The goal of this research is to understand the effects of vegetation and canopy disturbance on urban stream hydraulics, within Alvarado Creek, a tributary to the San Diego River in San Diego, California. This poster will include hydrologic and hydraulic modeling of stream restoration practices that are intended to reduce fire potential and alleviate flooding potential. Participants will learn about the relation between canopy cover and water temperature, depth, velocity, stream power and flood inundation. This work focuses on Del Cerro (DC), which was burned in June 2018. After the first post-fire year, the study site underwent vegetation restoration in November 2020 to reduce the density of non-native plants and burned canopy along the stream.
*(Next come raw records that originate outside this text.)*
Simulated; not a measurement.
{"formula": "Tl4AtCl3", "space_group": "Cmmm", "property": "electric field gradients and quadrupole couplings", "method": {"name": "r²SCAN+rVV10", "program": "dft", "known_error": "In our tests on 74 crystals, 83 quadrupole couplings of various elements lay typically 10% from the measured ones, and within 25% four times in five, though small ones can be far off."}, "notes": ["The gradients are for atoms at rest. Vzz is the tensor's principal value of largest size. A coupling is the size of eQVzz/h, for the isotope's tabulated quadrupole moment Q (Stone, IAEA, INDC(NDS)-0833, 2021). A site's number counts its element's sites in the structure's order.", "Spin–orbit coupling is left out, which can move the gradients at and beside Tl and At. In our tests it moved some heavy elements' by next to nothing, and Bi's in Bi₂Se₃ by over half.", "We haven't compared a gradient at Tl1, Tl2 and At with measurement, so the known error doesn't cover it.", "The remaining notes are on the crystal's structure and ground state.", "Nearly all the compounds of At from which the hull is built are copies of like elements' compounds, so a missing competing phase is likelier than usual.", "Spin–orbit coupling, left out unless a result names it, is strong in At. In our r²SCAN tests it raised four astatides' formation energies by 0.2 eV per At atom, lowered KAtF₄'s by as much, and narrowed the astatides' gaps by up to 0.9 eV.", "Without spin–orbit coupling, the gap in r²SCAN+rVV10 of a halide of Tl or Pb is typically about 10% too narrow.", "With spin–orbit coupling a gap in r²SCAN+rVV10 is usually too narrow, so it needn't be nearer the real one than the gap without."], "caution": "Some of these results are doubtful; see the notes after them.", "values": {"sites": {"Tl1": {"Vzz_1e21_V_per_m2": 8.54, "asymmetry": 0.09}, "Tl2": {"Vzz_1e21_V_per_m2": -8.2, "asymmetry": 0.13}, "At": {"Vzz_1e21_V_per_m2": 4.72, "asymmetry": 0.8}, "Cl1": {"Vzz_1e21_V_per_m2": 0.61, "asymmetry": 0.99, "isotope": "35Cl", "quadrupole_coupling_size_MHz": 1.21, "highest_NQR_line_MHz": 0.697}, "Cl2": {"Vzz_1e21_V_per_m2": -0.96, "asymmetry": 0.57, "Vzz_axis": "at 60° to its shortest bond (to Tl)", "isotope": "35Cl", "quadrupole_coupling_size_MHz": 1.89, "highest_NQR_line_MHz": 0.993}}}, "structure": {"cell": {"a": 9.128, "b": 13.111, "c": 4.695}, "sites": [["Tl", "4g", 0.2251, 0, 0], ["Tl", "4j", 0, 0.2385, 0.5], ["At", "2c", 0.5, 0, 0.5], ["Cl", "2d", 0, 0, 0.5], ["Cl", "4e", 0.25, 0.25, 0]], "relaxed_in": "r²SCAN+rVV10", "starting_structure": "a guess, made by putting other elements into another crystal's structure, with its cell estimated from like compounds, by learned potentials and a fit to DFT's volumes"}, "ground_state": {"method": "r²SCAN+rVV10", "program": "dft", "energy_above_hull_meV_per_atom": 56, "magnetic_order": "none"}, "notes_on_the_results": {"notes": ["By Löwdin's projections, Cl1's p orbital along the axis of Vzz holds 1.79 electrons, and the two across it 1.81 each on average; Cl2's p orbital along the axis of Vzz holds 1.84 electrons, and the two across it 1.82 each on average. These counts move charge from anions to cations, so they compare only between sites with like neighbours, and to about 0.03 electron. In our tests an imbalance of under 0.2 electron followed the gradient poorly.", "Where the asymmetry is near 1, Vzz's sign and axis say little."]}, "run_times": {"this_property": ["r²SCAN+rVV10 single point with electric field gradients (8 atoms, 128 k-points): 19 s on 4 vCPUs (Intel Xeon).", "r²SCAN+rVV10 single point (8 atoms, 128 k-points): 41 s on 4 vCPUs (Intel Xeon).", "Together these used 4.0 vCPU-minutes."]}}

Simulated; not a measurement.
{"formula": "SnGe3", "space_group": "P-4m2", "property": "surface energy and work function", "of": {"face": "(1 0 1)", "terminations": ["SnGe, with Ge at 0.79 Å beneath it as cut", "Ge, with Ge at 0.12 Å and SnGe at 0.91 Å beneath it as cut"]}, "method": {"name": "r²SCAN on a slab", "program": "dft", "known_error": "In our r²SCAN tests, work functions were 0.2 eV too low on average and up to 0.7 (37 faces of 16 crystals), and five elements' mean surface energies within 21% of measurement; compounds' are untested."}, "notes": ["The surface stress is rough: in our test on one face of a metal, it went from 0.8 to 1.9 N/m with the mesh and the thickness.", "The cut breaks 3.3 Ge–Ge (2.50 Å) and 3.3 Sn–Ge (2.62 Å) bonds per nm², for the two new faces together.", "The slab's two sides differ, so its energy and stress are their means, and any pair of numbers is in the order of the terminations.", "The slab is bare and stoichiometric. A learned potential (PET-OMat) chose its cut and starting positions, from which r²SCAN relaxed it, with its middle held. A reconstruction may have been missed, and no other thickness was tried.", "The values leave out spin–orbit coupling.", "The remaining notes are on the crystal's structure and ground state.", "r²SCAN puts grey tin, the reference for Sn, about 0.1 eV per atom too far below white tin, the metal (against the real difference in Mehl et al., arXiv:2010.07168). So a metal's formation energy can be about 0.1 eV too high for each Sn atom, as our fit to measured intermetallics also finds, with a wide scatter. That changes its energy above the hull only where elemental Sn is a competing phase."], "caution": "The crystal's structure or ground state is in some doubt; see the notes after the results.", "values": {"mean_surface_energy_J_per_m2": 0.93, "work_function_eV": [4.61, 4.82], "mean_tensile_surface_stress_averaged_over_directions_N_per_m": 0.5, "outer_atoms_move_out_from_slab_middle_A": [{"Sn": -0.55, "Ge": 0.4}, {"Ge": -0.7}]}, "structure": {"cell": {"a": 4.17, "c": 5.929}, "sites": [["Sn", "1a", 0, 0, 0], ["Ge", "1c", 0.5, 0.5, 0.5], ["Ge", "2g", 0, 0.5, 0.2675]], "relaxed_in": "r²SCAN", "starting_structure": "an ordered model of a disordered alloy, made by putting other elements into a structure from the Materials Project or the Crystallography Open Database and relaxing it with the learned potential PET-OMat", "slab": {"atoms": 20, "thickness_A": 17.1, "surface_cell": {"a": 4.17, "b": 7.25, "gamma": 90.0}}}, "ground_state": {"method": "r²SCAN", "program": "dft", "energy_above_hull_meV_per_atom": 48, "magnetic_order": "none"}, "notes_on_the_results": {"notes": ["The remaining notes are on the crystal's structure and ground state.", "The ground state's bands, in r²SCAN, touch or overlap only slightly, and that functional can close a real gap."]}, "run_times": {"this_property": ["The learned potential PET-OMat, first guess at the structure, which DFT may not use (4 atoms): 11 s on 4 vCPUs (Intel Xeon).", "The learned potential PET-OMat, screening and relaxations of candidate slabs, 4 runs (at most 112 atoms): from 31 s (1 face) to 2.5 min (12 faces) on 16 vCPUs (Intel Xeon), summing to 4.3 min.", "r²SCAN relaxation in a fixed cell, 4 runs (cell with vacuum): from 34 s (16 atoms, 63 k-points, 7 steps) to 2.3 min (32 atoms, 36 k-points, 11 steps) on 16 vCPUs (AMD EPYC), summing to 4.5 min.", "r²SCAN single point, 5 runs: from 11 s (8 atoms, 1,001 k-points) to 58 s (24 atoms, 91 k-points, cell with vacuum) on 16 vCPUs (AMD EPYC), summing to 3.2 min.", "r²SCAN single point, 3 runs: from 31 s (4 atoms, 2,080 k-points) to 46 s (8 atoms, 1,040 k-points) on 4 vCPUs (AMD EPYC), summing to 1.9 min.", "Together these used 3.4 vCPU-hours.", "These runs were for 4 cuts of its faces together."]}}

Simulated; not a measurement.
{"material": "amorphous Fe₇₉B₁₅C₆", "nominal_atomic_percent": {"B": 15.0, "C": 6.0, "Fe": 79.0}, "how_its_cells_were_made": "The learned potential PET-OMat-S 1.0 cooled 4 melts of about 100 atoms (starting temperature 2400 to 2600 K) at 67 to 72 K/ps, with its pressure corrected to DFT's, to 45% of their starting temperature, and then to 300 K in a few ps. VASP, in r²SCAN at one k-point, with collinear spin from a ferromagnetic start, then relaxed each glass's atoms and volume at 0 K. So fast a quench leaves more disorder than a real glass has, and the composition may really crystallise or unmix.", "cell": "Number 2 of 4. One cell's values scatter about the glass's.", "atoms_in_the_cell": {"B": 14, "C": 6, "Fe": 77}, "structure": {"method": "A learned potential's quench, relaxed in r²SCAN by VASP.", "cubic_cell_side_angstrom": 10.062, "positions_angstrom": {"B": [[7.82, 4.83, 0.22], [3.6, 4.54, 5.81], [2.59, 4.29, 1.79], [8.91, 7.4, 6.11], [6.02, 6.26, 6.85], [0.43, 2.62, 4.05], [0.35, 9.54, 7.71], [5.24, 2.25, 7.58], [1.0, 5.9, 8.65], [3.35, 7.28, 4.03], [4.31, 5.05, 9.14], [5.61, 4.41, 2.85], [7.85, 9.32, 1.02], [3.84, 8.96, 7.92]], "C": [[7.68, 3.73, 5.13], [0.86, 2.65, 9.91], [2.61, 1.59, 5.89], [6.83, 9.0, 3.81], [1.72, 8.41, 1.46], [9.4, 4.97, 3.23]], "Fe": [[3.24, 8.75, 10.0], [9.12, 5.89, 1.64], [5.64, 8.66, 6.84], [9.91, 1.39, 8.5], [9.75, 8.78, 1.89], [6.64, 5.78, 1.52], [4.34, 2.61, 5.2], [0.98, 9.47, 9.75], [4.49, 6.99, 8.16], [1.4, 8.2, 3.53], [9.05, 3.17, 0.04], [1.67, 3.62, 5.7], [0.7, 8.54, 5.85], [6.64, 0.34, 5.14], [9.58, 6.7, 4.2], [4.96, 8.66, 4.45], [6.04, 8.91, 9.43], [4.11, 2.73, 2.17], [2.74, 5.34, 7.51], [6.81, 0.76, 7.78], [6.64, 2.6, 6.23], [8.64, 9.45, 9.18], [7.54, 5.06, 3.57], [4.56, 0.65, 8.71], [0.28, 5.73, 6.66], [0.8, 4.74, 0.57], [1.3, 2.56, 1.74], [5.14, 6.51, 3.16], [4.46, 4.86, 1.19], [7.72, 7.64, 2.69], [2.72, 6.13, 9.8], [5.81, 4.71, 5.05], [3.59, 4.63, 3.7], [6.35, 5.58, 9.0], [0.64, 7.17, 0.25], [2.45, 6.45, 2.15], [8.81, 9.06, 4.42], [4.64, 0.71, 0.97], [2.39, 2.19, 3.87], [7.12, 1.13, 0.19], [9.52, 4.17, 4.91], [7.0, 7.33, 5.13], [7.84, 5.32, 6.44], [9.04, 5.34, 8.79], [4.95, 2.92, 9.58], [2.55, 10.06, 4.66], [8.58, 1.8, 4.85], [3.65, 8.58, 2.42], [9.56, 0.98, 0.98], [8.54, 9.58, 6.7], [3.16, 2.63, 7.5], [4.42, 6.43, 5.65], [7.14, 3.26, 8.61], [9.68, 7.59, 8.08], [4.42, 0.52, 6.28], [3.11, 8.2, 6.06], [6.72, 3.35, 1.27], [1.95, 6.07, 4.99], [6.47, 2.63, 3.67], [7.41, 7.5, 7.75], [4.9, 7.09, 0.56], [9.0, 3.16, 7.05], [2.76, 3.73, 9.85], [5.07, 4.36, 7.33], [7.89, 7.36, 0.13], [0.57, 1.19, 6.03], [2.39, 1.39, 9.74], [2.28, 0.22, 7.48], [5.96, 8.96, 1.87], [4.7, 0.76, 3.42], [1.15, 4.51, 3.2], [0.95, 3.67, 8.22], [8.95, 2.99, 2.52], [1.95, 7.82, 8.07], [0.25, 0.65, 3.45], [2.23, 0.34, 1.97], [7.65, 0.62, 2.7]]}}, "density": {"method": "The volume that VASP's r²SCAN gave after the learned potential's quench.", "known_error": "Against 31 measured amorphous metals it was 3% high on average, and its root-mean-square error in a change was 9%.", "g_per_cm3": 7.37}}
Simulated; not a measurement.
{"formula": "LiBiPd2O4", "space_group": "P4/nmm", "property": "electric field gradients and quadrupole couplings", "method": {"name": "r²SCAN", "program": "dft", "known_error": "In our tests on 74 crystals, 83 quadrupole couplings of various elements lay typically 10% from the measured ones, and within 25% four times in five, though small ones can be far off."}, "notes": ["The gradients are for atoms at rest. Vzz is the tensor's principal value of largest size. A coupling is the size of eQVzz/h, for the isotope's tabulated quadrupole moment Q (Stone, IAEA, INDC(NDS)-0833, 2021, and for Bi arXiv:2503.19488). The gradients are calculated with harder PAW data than usual, which can change the gradients at elements other than Bi by about a tenth.", "Spin–orbit coupling is left out, which can move the gradients at and beside Bi. In our tests it moved some heavy elements' by next to nothing, and Bi's in Bi₂Se₃ by over half."], "caution": "Some of these results are doubtful; see the notes after them.", "structure": {"origin_choice": 2, "cell": {"a": 6.906, "c": 4.364}, "sites": [["Li", "2a", 0.75, 0.25, 0], ["Bi", "2c", 0.25, 0.25, -0.0103], ["Pd", "4e", 0, 0, 0.5], ["O", "8i", 0.25, 0.5239, 0.2622]], "relaxed_in": "r²SCAN", "starting_structure": "a measured one from the Crystallography Open Database"}, "values": {"sites": {"Li": {"Vzz_1e21_V_per_m2": -0.05, "asymmetry": 0.0, "isotope": "7Li", "quadrupole_coupling_size_MHz": 0.048, "highest_NQR_line_MHz": 0.024}, "Bi": {"Vzz_1e21_V_per_m2": -44.2, "asymmetry": 0.0, "Vzz_axis": "along c", "isotope": "209Bi", "quadrupole_coupling_size_MHz": 451, "highest_NQR_line_MHz": 75.2}, "Pd": {"Vzz_1e21_V_per_m2": null}, "O": {"Vzz_1e21_V_per_m2": -7.05, "asymmetry": 0.67, "isotope": "17O", "quadrupole_coupling_size_MHz": 4.36, "highest_NQR_line_MHz": 1.22}}}, "ground_state": {"method": "r²SCAN", "program": "dft", "energy_above_hull_meV_per_atom": 0, "magnetic_order": "none"}, "notes_on_the_results": {"notes": ["In 10²¹ V/m², Vzz comes out as −4.06 (asymmetry 0.86) at Pd. That isn't given as a value, since it's what is left of large parts that cancel, on which our codes have disagreed.", "By Löwdin's projections, Bi's p orbital along the axis of Vzz holds 0.77 electrons, and the two across it 0.57 each on average. These counts move charge from anions to cations, so they compare only between sites with like neighbours, and to about 0.03 electron. In our tests such counts followed large changes of a gradient, but not always those of about 10%.", "Where the asymmetry is near 1, Vzz's sign and axis say little.", "The remaining notes are on the crystal's structure and ground state.", "In our tests on compounds of Rh, Ir, Pd, Pt or Au with oxygen or a halogen, so narrow a gap in r²SCAN was typically 45 to 65% narrower than HSE06's, which may itself be too wide."]}, "run_times": {"this_property": ["r²SCAN single point with electric field gradients (16 atoms, 180 k-points, 800 eV cutoff): 22 s on 4 vCPUs (AMD EPYC).", "r²SCAN single point (16 atoms, 180 k-points): 17 s on 4 vCPUs (AMD EPYC).", "Together these used 2.6 vCPU-minutes."]}}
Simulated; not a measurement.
{"formula": "Ba3Y4O9", "space_group": "R32", "property": "electronic permittivity and Born charges", "method": {"name": "HSE06 perturbation theory, with the ions held, on the structure from r²SCAN", "program": "dft", "known_error": "In our tests of HSE06 on 19 crystals without moments, the electronic permittivity was typically 2% from the measured one, and at worst 35% too low."}, "notes": ["The indices and the reflectance, at normal incidence, hold well below the gap and above the vibrations, and the polarisability is by Clausius and Mossotti's relation. A single permittivity is a mean over directions, and the single index and the reflectance follow from the mean electronic permittivity. The principal indices are listed lowest first, and the birefringence is their spread.", "Tensors have x along a and y in the plane of a and b, and a Born tensor is that of the atom at its site's listed position, with a row for each direction of the field. An element's sites are numbered in the structure's order.", "The structure's stability wasn't tested in HSE06.", "The remaining notes are on the crystal's structure and ground state.", "The gap in r²SCAN is typically 20 to 30% too narrow, by our tests."], "structure": {"cell": {"a": 6.096, "c": 25.438}, "sites": [["Ba", "3a", 0, 0, 0], ["Ba", "6c", 0, 0, 0.4169], ["Y", "6c", 0, 0, 0.1565], ["Y", "6c", 0, 0, 0.2819], ["O", "9d", 0.4357, 0, 0], ["O", "18f", 0.0138, 0.5694, 0.4437]], "relaxed_in": "r²SCAN", "starting_structure": "a calculated one from the Materials Project"}, "values": {"electronic_permittivity": 3.68, "refractive_index": 1.92, "principal_refractive_indices": [1.911, 1.911, 1.929], "birefringence": 0.018, "reflectance_below_the_gap": 0.099, "electronic_polarisability_Å3_per_formula_unit": 30.7, "electronic_permittivity_tensor": [[3.65, 0, 0], [0, 3.65, 0], [0, 0, 3.72]], "born_charges_e": [{"site": "Ba1", "mean": 2.72, "tensor": [[2.93, 0, 0], [0, 2.93, 0], [0, 0, 2.3]]}, {"site": "Ba2", "mean": 2.65, "tensor": [[2.8, 0.01, 0], [-0.01, 2.8, 0], [0, 0, 2.34]]}, {"site": "Y1", "mean": 3.41, "tensor": [[3.21, 0, 0], [0, 3.21, 0], [0, 0, 3.8]]}, {"site": "Y2", "mean": 3.83, "tensor": [[3.64, 0.06, 0], [-0.06, 3.64, 0], [0, 0, 4.2]]}, {"site": "O1", "mean": -2.58, "tensor": [[-2.18, 0, 0], [0, -3.01, -0.39], [0, -0.52, -2.56]]}, {"site": "O2", "mean": -2.46, "tensor": [[-2.69, -0.42, 0.36], [-0.41, -2.13, 0.38], [0.28, 0.41, -2.55]]}]}, "ground_state": {"method": "r²SCAN", "program": "dft", "energy_above_hull_meV_per_atom": 24, "magnetic_order": "none"}, "notes_on_the_results": {"notes": ["The remaining notes are on the crystal's structure and ground state.", "The crystal's relaxation began in space group R3 with 16 atoms in the primitive cell, and ended within 0.03 Å of the higher symmetry of space group R32."]}, "run_times": {"this_property": ["HSE06 single point (16 atoms, 16 k-points): 46 s on 16 vCPUs (AMD EPYC).", "HSE06 DFPT permittivity and Born charges with their ground state (16 atoms, 16 k-points): 8.9 min on 16 vCPUs (Intel Xeon).", "Together these used 2.6 vCPU-hours."]}}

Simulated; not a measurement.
{"formula": "YCuSnTe3", "space_group": "P2_1/m", "property": "electric field gradients and quadrupole couplings", "method": {"name": "r²SCAN+rVV10", "program": "dft", "known_error": "In our tests on 74 crystals, 83 quadrupole couplings of various elements lay typically 10% from the measured ones, and within 25% four times in five, though small ones can be far off."}, "notes": ["The gradients are for atoms at rest. Vzz is the tensor's principal value of largest size. A coupling is the size of eQVzz/h, for the isotope's tabulated quadrupole moment Q (Stone, IAEA, INDC(NDS)-0833, 2021). A site's number counts its element's sites in the structure's order.", "Spin–orbit coupling is left out, which can move the gradients at and beside Sn and Te. In our tests it moved some heavy elements' by next to nothing, and Bi's in Bi₂Se₃ by over half.", "The remaining notes are on the crystal's structure and ground state.", "r²SCAN+rVV10 puts Cu's and Ag's filled d levels too high, so such a compound's gap is typically 0.6 to 1.1 eV too narrow, and can close."], "caution": "Some of these results are doubtful; see the notes after them.", "structure": {"cell": {"a": 8.991, "b": 4.229, "c": 9.496, "beta": 104.17}, "sites": [["Y", "2e", 0.1744, 0.25, 0.169], ["Cu", "2e", 0.5739, 0.25, 0.5733], ["Sn", "2e", 0.684, 0.25, 0.2384], ["Te", "2e", 0.0722, 0.25, 0.8327], ["Te", "2e", 0.2722, 0.25, 0.4954], ["Te", "2e", 0.5921, 0.25, 0.8628]], "relaxed_in": "r²SCAN+rVV10", "starting_structure": "a calculated one from the Alexandria database"}, "values": {"sites": {"Y": {"Vzz_1e21_V_per_m2": -1.8, "asymmetry": 0.27}, "Cu": {"Vzz_1e21_V_per_m2": 1.47, "asymmetry": 0.07, "Vzz_axis": "towards a neighbouring Te", "isotope": "63Cu", "quadrupole_coupling_size_MHz": 7.81, "highest_NQR_line_MHz": 3.91}, "Sn": {"Vzz_1e21_V_per_m2": -4.31, "asymmetry": 0.82}, "Te1": {"Vzz_1e21_V_per_m2": -12.8, "asymmetry": 0.58}, "Te2": {"Vzz_1e21_V_per_m2": -11.0, "asymmetry": 0.45}, "Te3": {"Vzz_1e21_V_per_m2": 7.63, "asymmetry": 0.74}}}, "ground_state": {"method": "r²SCAN+rVV10", "program": "dft", "energy_above_hull_meV_per_atom": 63, "magnetic_order": "none"}, "notes_on_the_results": {"notes": ["By Löwdin's projections, Cu's d orbitals hold 9.83 electrons, and dxy + dx²−y² − (dxz + dyz)/2 − dz² is 0.00, with z along the axis of Vzz. These counts move charge from anions to cations, so they compare only between sites with like neighbours, and to about 0.03 electron. A positive imbalance makes Vzz more positive, but uneven p orbitals, which aren't counted, often outweigh it.", "Where the asymmetry is near 1, Vzz's sign and axis say little."]}, "run_times": {"this_property": ["r²SCAN+rVV10 single point with electric field gradients (12 atoms, 120 k-points): 13 s on 16 vCPUs (AMD EPYC).", "r²SCAN+rVV10 single point (12 atoms, 120 k-points): 16 s on 16 vCPUs (AMD EPYC).", "Together these used 7.7 vCPU-minutes."]}}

Field observations included significant regrowth of invasive plants in Spring and Summer of 2021, increased stream water temperatures, and decreased in-stream grain size distributions. The model was calibrated for five storms and evaluated visually and statistically with the root mean squared error (RMSE) and percent bias (%bias). The final calibrated model performed well, where RMSE for 2019 calibrations reached 0.05 m and %bias was 9.02%. The RMSE for 2021 was 0.05 m and %bias was 8.58%. Our results provide insight into the responses of small urban stream reaches to invasive vegetation and canopy removal. The final calibrated parameters can serve as a baseline for future studies, without field data available, to predict the hydrologic and hydraulic response to disturbance or vegetation restoration efforts. Understanding the relationships of parameters that are connected to the presence or lack of riparian canopy can be useful information for future urbanized stream restoration projects. This research aims to provide a greater understanding of potential impacts restoration efforts may have on the hydraulics of a disturbed urbanized channel following a recent fire, providing a baseline for future simulations.